The above generally doesn't apply to legitimate e-mail, but spammers attempt to make it hard for you to distinguish between their messages (spam) and e-mail from legitimate, known sources (not spam) such as your bank, insurance company, on-line retailers, and other companies with whom you do business or from whom you have asked to receive information by e-mail. And, they are constantly changing their methods so they can slip past the latest anti-spam measures. MailWasher Pro can help not only by flagging suspect messages, but by allowing you to preview all messages without fetching any html content from remote web servers and by showing you the real URL destination of the links in any message.
Please do yourself a favor and protect yourself, your computer, your privacy, your identity, and your sanity by learning to identify and avoid possible threats on the internet and by installing and using effective security software on your computer.
TIP: Cut spam dramatically, if you own a domain name
(from the Firetrust newsletter)
"We've had a number of people writing to us this last month saying they get around 2,000-3,000 emails a day. And you thought you had it bad! Anyway, after speaking to these people it turns out, they own their own domain name, e.g. @company.com. Now spammers have little regard to who they send their spam to, so they will try any address at the domain name you own.
"So, instead of just getting email to their own named email address, they were getting email sent to anyone at the domain name they owned.

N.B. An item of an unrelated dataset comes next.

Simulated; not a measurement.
{"material": "amorphous Pr₂Zr₂O₇ on GaN", "family": "amorphous insulators on GaN and silicon carbide", "design": {"channel": "GaN", "host": "Zr", "guest": "Pr", "share": 0.5, "nitrogen": 0}, "what": "one periodic stack of amorphous Pr₂Zr₂O₇ and GaN(0001), with two interfaces", "formula": "Ga120Pr18Zr18H18N120O72", "method": "Quenched from the melt with the learned potential PET-MAD, and partly relaxed in r²SCAN (our DFT code) with the channel's inner planes held. The barriers use this stack's line-up, HSE06 edges for the channel, and dielectric-dependent PBE0 edges for the vibrating glass. The channel is two mirrored halves, whose backs are capped with hydrogen and face each other across a gap.", "check_against_measurements": {"summary": "Barriers for holes were compared with 18 photoemission values from three groups, mostly of simple oxides on GaN. A change of insulator within one group's values was 0.63 eV off, against 1.03 eV for predicting no change, but among the metal oxides alone it was hardly better than predicting no change. Barriers for electrons failed the same check (1.6 eV off, no better than no change), and oxynitrides, the interface's own dipole and the other properties are unchecked.", "properties": {"barrier for holes": {"bar": "missed, with an error in a change of 0.63 eV, where 0.5 was allowed and predicting no change gives 1.03", "least_change_taken_as_resolved": "0.65 eV"}}, "failed": {"barrier for electrons": "an error in a change of 1.63 eV, against a bar of 0.50 and 1.60 for predicting no change"}}, "known_limit": "Against 12 measured cases on GaN and SiC, ten of this method's conduction edges were within about 0.8 eV, as often high as low. MgO's was about 3 eV too low, and that of an oxide of Al and Ti 1.5 eV too high. So a change in the barrier for electrons between insulators was no better than predicting none. Where our DFT code holds a lanthanide's 4f shell in the core, it uses pslibrary's PAW files with an added f projector. That projector was set by agreement with VASP, so a repeat in VASP isn't wholly independent.", "caveats": ["The learned potential treated Pr as La. DFT has Pr with its 4f shell in the core, so the edges leave out any 4f levels.", "By our own rule, a cell is partly crystallised if its cations' strongest Bragg peak is over half a perfect crystal's. Glassy ones have 0.15 to 0.4 of it, and some lie between.", "The hybrid's gaps of these glasses can miss those of real films by about 2 eV either way. Silica's is 9.9 eV against a measured 8.9 (Afanas'ev and Stesmans, 2000), and MgO's barriers on GaN are 2.3 eV for holes and 0.1 for electrons, against a measured 1.2 and 2.8 (Supardan and colleagues, 2019)."], "against_photoemission": "This very pair wasn't compared. In the check's ZrO₂ on GaN, the insulator's conduction edge over the channel's valence edge is 0.32 eV below one group's measured value, and the barrier for holes is 0.75 eV above one group's measured value. This design may miss by another amount.", "quench_ps": 14.1, "partly_crystallised": false, "strongest_bragg_peak_of_the_cations": 0.398, "barriers_ev": {"electrons": 1.668, "holes": 0.731}, "r2scan_gap_at_one_k_point_ev": 2.396, "largest_force_left_ev_angstrom": 0.04, "structure_from_learned_potential": {"lattice_angstrom": [[9.567, 5.524, 0.0], [-9.567, 5.524, 0.0], [0.0, 0.0, 45.613]], "sites_fractional": [["Ga", 0.0042, 0.5001, 0.6166], ["Ga", 0.1693, 0.8309, 0.6124], ["Ga", 0.9932, 0.9942, 0.6152], ["Ga", 0.1695, 0.3348, 0.617], ["Ga", 0.3333, 0.6662, 0.6144], ["Ga", 0.3219, 0.1555, 0.614], ["Ga", 0.4978, 0.4881, 0.6155], ["Ga", 0.6608, 0.8304, 0.6156], ["Ga", 0.4948, 0.9965, 0.6141], ["Ga", 0.6551, 0.3204, 0.6166], ["Ga", 0.8321, 0.665, 0.6064], ["Ga", 0.8392, 0.1668, 0.6159], ["N", 0.1649, 0.6625, 0.6001], ["N", 0.3301, 0.9974, 0.599], ["N", 0.1582, 0.1631, 0.6015], ["N", 0.3366, 0.499, 0.6016], ["N", 0.4983, 0.8314, 0.6003], ["N", 0.4932, 0.3218, 0.6005], ["N", 0.6627, 0.662, 0.6013], ["N", 0.8292, 0.9954, 0.6013], ["N", 0.6698, 0.1645, 0.6017], ["N", 0.8291, 0.4937, 0.6035], ["N", 0.0, 0.8314, 0.5997], ["N", 0.0027, 0.335, 0.6015], ["Ga", 0.1666, 0.6656, 0.5577], ["Ga", 0.3338, 0.0005, 0.5571], ["Ga", 0.1657, 0.167, 0.5585], ["Ga", 0.3332, 0.4995, 0.5586], ["Ga", 0.4996, 0.8332, 0.558], ["Ga", 0.4992, 0.3317, 0.5581], ["Ga", 0.6636, 0.6663, 0.5575], ["Ga", 0.8327, 0.9998, 0.5585], ["Ga", 0.6675, 0.1662, 0.5587], ["Ga", 0.833, 0.4964, 0.558], ["Ga", 0.0021, 0.8355, 0.5567], ["Ga", 0.0007, 0.3333, 0.5587], ["N", 0.0, 0.5, 0.5442], ["N", 0.1667, 0.8333, 0.5442], ["N", 0.0, 0.0, 0.5442], ["N", 0.1667, 0.3333, 0.5442], ["N", 0.3333, 0.6667, 0.5442], ["N", 0.3333, 0.1667, 0.5442], ["N", 0.5, 0.5, 0.5442], ["N", 0.6667, 0.8333, 0.5442], ["N", 0.5, 0.0, 0.5442], ["N", 0.6667, 0.3333, 0.5442], ["N", 0.8333, 0.6667, 0.5442], ["N", 0.8333, 0.1667, 0.5442], ["Ga", 0.0, 0.5, 0.5012], ["Ga", 0.1667, 0.8333, 0.5012], ["Ga", 0.0, 0.0, 0.5012], ["Ga", 0.1667, 0.3333, 0.5012], ["Ga", 0.3333, 0.6667, 0.5012], ["Ga", 0.3333, 0.1667, 0.5012], ["Ga", 0.5, 0.5, 0.5012], ["Ga", 0.6667, 0.8333, 0.5012], ["Ga", 0.5, 0.0, 0.5012], ["Ga", 0.6667, 0.3333, 0.5012], ["Ga", 0.8333, 0.6667, 0.5012], ["Ga", 0.8333, 0.1667, 0.5012], ["N", 0.1667, 0.6667, 0.4872], ["N", 0.3333, 1.0, 0.4872], ["N", 0.1667, 0.1667, 0.4872], ["N", 0.3333, 0.5, 0.4872], ["N", 0.5, 0.8333, 0.4872], ["N", 0.5, 0.3333, 0.4872], ["N", 0.6667, 0.6667, 0.4872], ["N", 0.8333, 1.0, 0.4872], ["N", 0.6667, 0.1667, 0.4872], ["N", 0.8333, 0.5, 0.4872], ["N", 0.0, 0.8333, 0.4872], ["N", 1.0, 0.3333, 0.4872], ["Ga", 0.1667, 0.6667, 0.4443], ["Ga", 0.3333, 1.0, 0.4443], ["Ga", 0.1667, 0.1667, 0.4443], ["Ga", 0.3333, 0.5, 0.4443], ["Ga", 0.5, 0.8333, 0.4443], ["Ga", 0.5, 0.3333, 0.4443], ["Ga", 0.6667, 0.6667, 0.4443], ["Ga", 0.8333, 1.0, 0.4443], ["Ga", 0.6667, 0.1667, 0.4443], ["Ga", 0.8333, 0.5, 0.4443], ["Ga", 0.0, 0.8333, 0.4443], ["Ga", 1.0, 0.3333, 0.4443], ["N", 0.0, 0.5, 0.4303], ["N", 0.1667, 0.8333, 0.4303], ["N", 0.0, 0.0, 0.4303], ["N", 0.1667, 0.3333, 0.4303], ["N", 0.3333, 0.6667, 0.4303], ["N", 0.3333, 0.1667, 0.4303], ["N", 0.5, 0.5, 0.4303], ["N", 0.6667, 0.8333, 0.4303], ["N", 0.5, 0.0, 0.4303], ["N", 0.6667, 0.3333, 0.4303], ["N", 0.8333, 0.6667, 0.4303], ["N", 0.8333, 0.1667, 0.4303], ["Ga", 0.0, 0.5, 0.3874], ["Ga", 0.1667, 0.8333, 0.3874], ["Ga", 0.0, 0.0, 0.3874], ["Ga", 0.1667, 0.3333, 0.3874], ["Ga", 0.3333, 0.6667, 0.3874], ["Ga", 0.3333, 0.1667, 0.3874], ["Ga", 0.5, 0.5, 0.3874], ["Ga", 0.6667, 0.8333, 0.3874], ["Ga", 0.5, 0.0, 0.3874], ["Ga", 0.6667, 0.3333, 0.3874], ["Ga", 0.8333, 0.6667, 0.3874], ["Ga", 0.8333, 0.1667, 0.3874], ["N", 0.1667, 0.6667, 0.3733], ["N", 0.3333, 1.0, 0.3733], ["N", 0.1667, 0.1667, 0.3733], ["N", 0.3333, 0.5, 0.3733], ["N", 0.5, 0.8333, 0.3733], ["N", 0.5, 0.3333, 0.3733], ["N", 0.6667, 0.6667, 0.3733], ["N", 0.8333, 1.0, 0.3733], ["N", 0.6667, 0.1667, 0.3733], ["N", 0.8333, 0.5, 0.3733], ["N", 0.0, 0.8333, 0.3733], ["N", 1.0, 0.3333, 0.3733], ["H", 0.3333, 1.0, 0.351], ["H", 0.1667, 0.1667, 0.351], ["H", 0.3333, 0.5, 0.351], ["H", 0.5, 0.8333, 0.351], ["H", 0.6667, 0.6667, 0.351], ["H", 0.6667, 0.1667, 0.351], ["H", 0.8333, 0.5, 0.351], ["H", 0.0, 0.8333, 0.351], ["H", 1.0, 0.3333, 0.351], ["Ga", 0.0032, 0.4959, 0.0002], ["Ga", 0.1673, 0.8318, 0.999], ["Ga", 0.9997, 0.9997, 0.9981], ["Ga", 0.1641, 0.3278, 0.9989], ["Ga", 0.3356, 0.6712, 0.0016], ["Ga", 0.3286, 0.1617, 0.0002], ["Ga", 0.4975, 0.5024, 0.0006], ["Ga", 0.6674, 0.8325, 0.008], ["Ga", 0.4987, 0.0029, 0.0024], ["Ga", 0.6689, 0.3314, 0.0002], ["Ga", 0.837, 0.6627, 0.9966], ["Ga", 0.831, 0.1651, 0.0008], ["N", 0.1672, 0.6673, 0.0144], ["N", 0.3297, 0.9966, 0.0148], ["N", 0.1638, 0.1638, 0.0142], ["N", 0.3289, 0.4996, 0.0139], ["N", 0.5027, 0.8367, 0.0156], ["N", 0.4996, 0.3332, 0.013], ["N", 0.6714, 0.666, 0.0134], ["N", 0.8343, 0.9999, 0.0143], ["N", 0.6667, 0.1659, 0.0153], ["N", 0.8351, 0.4985, 0.0134], ["N", 0.9993, 0.8317, 0.0122], ["N", 0.9988, 0.3282, 0.0142], ["Ga", 0.1663, 0.6671, 0.057], ["Ga", 0.3318, 0.9994, 0.0573], ["Ga", 0.1663, 0.1665, 0.0567], ["Ga", 0.332, 0.4992, 0.0568], ["Ga", 0.499, 0.8338, 0.0586], ["Ga", 0.4998, 0.3326, 0.0564], ["Ga", 0.668, 0.6645, 0.0574], ["Ga", 0.836, 0.0021, 0.0577], ["Ga", 0.6672, 0.1672, 0.0576], ["Ga", 0.8338, 0.5001, 0.0564], ["Ga", 0.9999, 0.8331, 0.0558], ["Ga", 0.0006, 0.3332, 0.0569], ["N", 0.0, 0.5, 0.071], ["N", 0.1667, 0.8333, 0.071], ["N", 0.0, 0.0, 0.071], ["N", 0.1667, 0.3333, 0.071], ["N", 0.3333, 0.6667, 0.071], ["N", 0.3333, 0.1667, 0.071], ["N", 0.5, 0.5, 0.071], ["N", 0.6667, 0.8333, 0.071], ["N", 0.5, 0.0, 0.071], ["N", 0.6667, 0.3333, 0.071], ["N", 0.8333, 0.6667, 0.071], ["N", 0.8333, 0.1667, 0.071], ["Ga", 0.0, 0.5, 0.1139], ["Ga", 0.1667, 0.8333, 0.1139], ["Ga", 0.0, 0.0, 0.1139], ["Ga", 0.1667, 0.3333, 0.1139], ["Ga", 0.3333, 0.6667, 0.1139], ["Ga", 0.3333, 0.1667, 0.1139], ["Ga", 0.5, 0.5, 0.1139], ["Ga", 0.6667, 0.8333, 0.1139], ["Ga", 0.5, 0.0, 0.1139], ["Ga", 0.6667, 0.3333, 0.1139], ["Ga", 0.8333, 0.6667, 0.1139], ["Ga", 0.8333, 0.1667, 0.1139], ["N", 0.1667, 0.6667, 0.1279], ["N", 0.3333, 1.0, 0.1279], ["N", 0.1667, 0.1667, 0.1279], ["N", 0.3333, 0.5, 0.1279], ["N", 0.5, 0.8333, 0.1279], ["N", 0.5, 0.3333, 0.1279], ["N", 0.6667, 0.6667, 0.1279], ["N", 0.8333, 1.0, 0.1279], ["N", 0.6667, 0.1667, 0.1279], ["N", 0.8333, 0.5, 0.1279], ["N", 0.0, 0.8333, 0.1279], ["N", 1.0, 0.3333, 0.1279], ["Ga", 0.1667, 0.6667, 0.1708], ["Ga", 0.3333, 1.0, 0.1708], ["Ga", 0.1667, 0.1667, 0.1708], ["Ga", 0.3333, 0.5, 0.1708], ["Ga", 0.5, 0.8333, 0.1708], ["Ga", 0.5, 0.3333, 0.1708], ["Ga", 0.6667, 0.6667, 0.1708], ["Ga", 0.8333, 1.0, 0.1708], ["Ga", 0.6667, 0.1667, 0.1708], ["Ga", 0.8333, 0.5, 0.1708], ["Ga", 0.0, 0.8333, 0.1708], ["Ga", 1.0, 0.3333, 0.1708], ["N", 0.0, 0.5, 0.1849], ["N", 0.1667, 0.8333, 0.1849], ["N", 0.0, 0.0, 0.1849], ["N", 0.1667, 0.3333, 0.1849], ["N", 0.3333, 0.6667, 0.1849], ["N", 0.3333, 0.1667, 0.1849], ["N", 0.5, 0.5, 0.1849], ["N", 0.6667, 0.8333, 0.1849], ["N", 0.5, 0.0, 0.1849], ["N", 0.6667, 0.3333, 0.1849], ["N", 0.8333, 0.6667, 0.1849], ["N", 0.8333, 0.1667, 0.1849], ["Ga", 0.0, 0.5, 0.2278], ["Ga", 0.1667, 0.8333, 0.2278], ["Ga", 0.0, 0.0, 0.2278], ["Ga", 0.1667, 0.3333, 0.2278], ["Ga", 0.3333, 0.6667, 0.2278], ["Ga", 0.3333, 0.1667, 0.2278], ["Ga", 0.5, 0.5, 0.2278], ["Ga", 0.6667, 0.8333, 0.2278], ["Ga", 0.5, 0.0, 0.2278], ["Ga", 0.6667, 0.3333, 0.2278], ["Ga", 0.8333, 0.6667, 0.2278], ["Ga", 0.8333, 0.1667, 0.2278], ["N", 0.1667, 0.6667, 0.2418], ["N", 0.3333, 1.0, 0.2418], ["N", 0.1667, 0.1667, 0.2418], ["N", 0.3333, 0.5, 0.2418], ["N", 0.5, 0.8333, 0.2418], ["N", 0.5, 0.3333, 0.2418], ["N", 0.6667, 0.6667, 0.2418], ["N", 0.8333, 1.0, 0.2418], ["N", 0.6667, 0.1667, 0.2418], ["N", 0.8333, 0.5, 0.2418], ["N", 0.0, 0.8333, 0.2418], ["N", 1.0, 0.3333, 0.2418], ["H", 0.3333, 1.0, 0.2642], ["H", 0.1667, 0.1667, 0.2642], ["H", 0.3333, 0.5, 0.2642], ["H", 0.5, 0.8333, 0.2642], ["H", 0.6667, 0.6667, 0.2642], ["H", 0.6667, 0.1667, 0.2642], ["H", 0.8333, 0.5, 0.2642], ["H", 0.0, 0.8333, 0.2642], ["H", 1.0, 0.3333, 0.2642], ["O", 0.4491, 0.2945, 0.8481], ["Pr", 0.4282, 0.5733, 0.6855], ["O", 0.2793, 0.2929, 0.7712], ["Zr", 0.7803, 0.3367, 0.8738], ["O", 0.181, 0.3573, 0.6571], ["O", 0.5964, 0.2536, 0.9023], ["O", 0.8399, 0.3293, 0.6987], ["Pr", 0.8041, 0.5071, 0.6841], ["O", 0.4143, 0.3736, 0.7086], ["O", 0.1755, 0.8239, 0.9572], ["O", 0.3522, 0.8493, 0.7095], ["O", 0.492, 0.521, 0.9612], ["O", 0.2651, 0.0735, 0.7108], ["O", 0.6502, 0.8157, 0.6557], ["Pr", 0.5313, 0.4621, 0.7527], ["O", 0.4429, 0.529, 0.8428], ["O", 0.8024, 0.1898, 0.9001], ["O", 0.6256, 0.8932, 0.8141], ["Zr", 0.8932, 0.5075, 0.8088], ["O", 0.5831, 0.04, 0.7532], ["O", 0.1606, 0.3169, 0.9583], ["O", 0.8891, 0.0967, 0.8382], ["O", 0.7592, 0.4822, 0.7335], ["Pr", 0.2978, 0.519, 0.9339], ["O", 0.7588, 0.3054, 0.7961], ["O", 0.5247, 0.3619, 0.7965], ["Pr", 0.6124, 0.836, 0.7567], ["O", 0.9982, 0.7729, 0.9044], ["O", 0.4028, 0.7545, 0.8579], ["Zr", 0.3671, 0.8553, 0.933], ["O", 0.0051, 0.2599, 0.7822], ["O", 0.991, 0.5232, 0.7692], ["O", 0.1693, 0.3961, 0.8872], ["O", 0.3141, 0.1465, 0.9602], ["O", 0.7129, 0.6776, 0.7045], ["O", 0.3402, 0.0245, 0.8329], ["Zr", 0.4284, 0.6883, 0.8194], ["Zr", 0.0368, 0.284, 0.8245], ["Pr", 0.0684, 0.107, 0.7504], ["O", 0.7234, 0.9539, 0.7128], ["O", 0.4912, 0.0155, 0.962], ["Zr", 0.3214, 0.2042, 0.8067], ["O", 0.8453, 0.9431, 0.8997], ["Pr", 0.1562, 0.6138, 0.8647], ["O", 0.5592, 0.9478, 0.9138], ["O", 0.8488, 0.8905, 0.7672], ["O", 0.3246, 0.9652, 0.9016], ["O", 0.1707, 0.8498, 0.7562], ["Pr", 0.9257, 0.7203, 0.7462], ["Zr", 0.3264, 0.3678, 0.871], ["O", 0.0336, 0.499, 0.9607], ["Zr", 0.0244, 0.3422, 0.6828], ["Pr", 0.7771, 0.7188, 0.9027], ["O", 0.7468, 0.4647, 0.8466], ["Pr", 0.818, 0.2977, 0.7485], ["O", 0.3737, 0.7177, 0.9623], ["O", 0.1749, 0.5326, 0.7056], ["O", 0.2168, 0.5203, 0.8141], ["O", 0.6315, 0.3061, 0.6574], ["Zr", 0.2012, 0.7025, 0.6831], ["O", 0.0321, 0.7267, 0.699], ["O", 0.2089, 0.6708, 0.9138], ["Pr", 0.6472, 0.0856, 0.6833], ["O", 0.9811, 0.9318, 0.7122], ["Zr", 0.2141, 0.8712, 0.7994], ["O", 0.6653, 0.308, 0.9599], ["Zr", 0.7972, 0.8648, 0.6873], ["O", 0.1675, 0.8281, 0.6524], ["O", 0.8544, 0.647, 0.9563], ["O", 0.5014, 0.4553, 0.655], ["O", 0.4326, 0.6107, 0.7392], ["O", 0.031, 0.2671, 0.7232], ["Pr", 0.6745, 0.9585, 0.8695], ["O", 0.1187, 0.0038, 0.7995], ["O", 0.6141, 0.136, 0.8553], ["O", 0.0129, 0.5122, 0.6576], ["O", 0.9513, 0.4, 0.8436], ["O", 0.4784, 0.005, 0.6528], ["Zr", 0.3817, 0.0076, 0.7365], ["O", 0.5628, 0.6372, 0.7935], ["Pr", 0.1927, 0.4897, 0.7591], ["Zr", 0.4266, 0.1231, 0.8722],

Eg. If they had an email address bob@company.com they were also receiving email addressed to mary@company.com, simon@company.com, mark@company.com, house@company.com, car@company.com, boat@company.com, anything@company.com, xhfrngy@company.com ... (you get the picture) ...
"Once we told them to call their internet provider and to change their email account from a 'catch-all' account to only getting email addressed to their email address, they experienced a huge reduction in spam.